Art reveals the personality and character of the artist, the values and beliefs current in their society, and other layers of the human dialogue which can usually only be seen in the long term. This universal meaning and significance appears like a hieroglyphic subtext behind each work of art, and it can be felt and recognized by anyone who simply looks.
Consider ‘photo realism’, the sector by sector replication of a photograph. The camera made that image already, but inevitably when the picture goes in through the eyes and comes out through the hand it carries extra information. Along with being a precise and remarkable rendition of a photograph, these paintings are also plainly saying ‘I am a highly skilled technician of enormous self-discipline totally without emotional affect, with nothing else to say.’ This is information you can know about the artist by seeing one of his paintings that isn’t available in the original photograph, even though both images are almost exactly the same. (http://www.artnet.com/awc/richard-estes.html, read his statement)
At an opposite extreme, Jackson Pollock suffered intensely from mid-western self-consciousness and doubt, over-compensating with the roaring egoism of deep and chronic alcohol intoxication which when painted expresses itself all dark and incoherent. He managed to convey the impotent and nihilistic rage of drunkards so articulately it’s visually repulsive. That isn’t, interestingly enough, what scholars have said about his work at the time or since, but next to thousand year old Chinese calligraphy, paintings in caves and under pyramids, maybe beside someone’s earnest attempt to paint a horse, it’s clear enough.

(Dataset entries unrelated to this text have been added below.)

Simulation summary

crystal; symmetry; functional; result
BiFMgO2; #99; r2SCAN meta-GGA; "electron mass m* in the basal (ab) plane 0.34 m_e; electron m* (∥ c) 0.52 m_e"
Pd2RaS4; #11; r2SCAN meta-GGA; "electron effective mass at 4° from the normal to the bc plane 0.49 m_e; electron mass 4° off the c-axis 1.7 m_e; electron effective mass along b 2.1 m_e"
Cl6KNaTa; #163; r2SCAN+rVV10; "electron mass m* in the basal (ab) plane 4.8 m_e; electron m* (∥ c) 8.2 m_e"
CeO12Rb2W3; #166; r2SCAN meta-GGA; "electron mass m* in the basal (ab) plane 19 m_e; electron m* (∥ c) 8.2 m_e"
BiBr6K2Na; #14; r2SCAN+rVV10; "electron effective mass along b 0.66 m_e; electron effective mass at 25° from the normal to the bc plane 1.3 m_e; electron effective mass along an axis tilted 5 degrees from [10−1] 1.9 m_e"
K4O6Os; #167; r2SCAN meta-GGA; "electron mass m* in the basal (ab) plane 7.0 m_e; electron m* (∥ c) 10 m_e"
GeSe (germanium selenide); #44; r2SCAN+rVV10; "electron effective mass along b 0.16 m_e; electron effective mass along a 0.26 m_e; electron m* (∥ c) 0.68 m_e"
Br2HfN2Ti; #25; r2SCAN+rVV10; "electron effective mass along a 0.32 m_e; electron effective mass along b 0.41 m_e"
Cl2Lu2O7Ta2; #12; r2SCAN meta-GGA; "electron effective mass along b 0.72 m_e; electron m* (∥ c) 1.9 m_e"
Ba2O6TiV; #139; r2SCAN+U; "electron mass m* in the basal (ab) plane 1.3 m_e; electron m* (∥ c) 0.62 m_e"
Ca3Se4Sr; #65; r2SCAN+rVV10; "electron effective mass along b 0.40 m_e; electron effective mass along a 0.42 m_e; electron m* (∥ c) 0.42 m_e"
Ni4Sb4Ti2Zr; #121; r2SCAN meta-GGA; "electron mass m* in the basal (ab) plane 2.2 m_e; electron m* (∥ c) 0.65 m_e"
AgSeTe; #1; r2SCAN+rVV10; "m_e* at 13° from b 0.17 m_e; electron effective mass in a direction tilted 20 degrees from the a axis 0.32 m_e; electron effective mass at 8° from the normal to the ab plane 0.70 m_e"
AlSe3Y; #8; r2SCAN+rVV10; "electron effective mass along b 0.30 m_e; electron effective mass at 6° from the normal to the ab plane 0.59 m_e; electron effective mass in a direction tilted 6 degrees from the a axis 4.3 m_e"
C18H9N5; #2; r2SCAN+rVV10; "electron effective mass along an axis tilted 15 degrees from [01−1] 6.6 m_e; electron effective mass along an axis tilted 13 degrees from [111] 18 m_e; electron effective mass at 25° from the normal to the bc plane 41 m_e"
CrNb2O6; #15; r2SCAN+U; "electron effective mass at 3° from the normal to the ab plane 1.2 m_e; electron effective mass along b 1.9 m_e; electron effective mass in a direction tilted 3 degrees from the a axis 3.3 m_e"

When the viewer begins to realize that the classifications and subdivisions that make up the secret-knowledge of experts has all been imposed from the outside much of the mystery in art disappears. The general attitude of the artist toward themselves, toward the viewer, and with regard to the present state of the culture all around are plain enough just for the looking, and it’s up to the person who intends to buy and own to find the art that expresses what they intuitively feel and that says who they are right up there on their wall.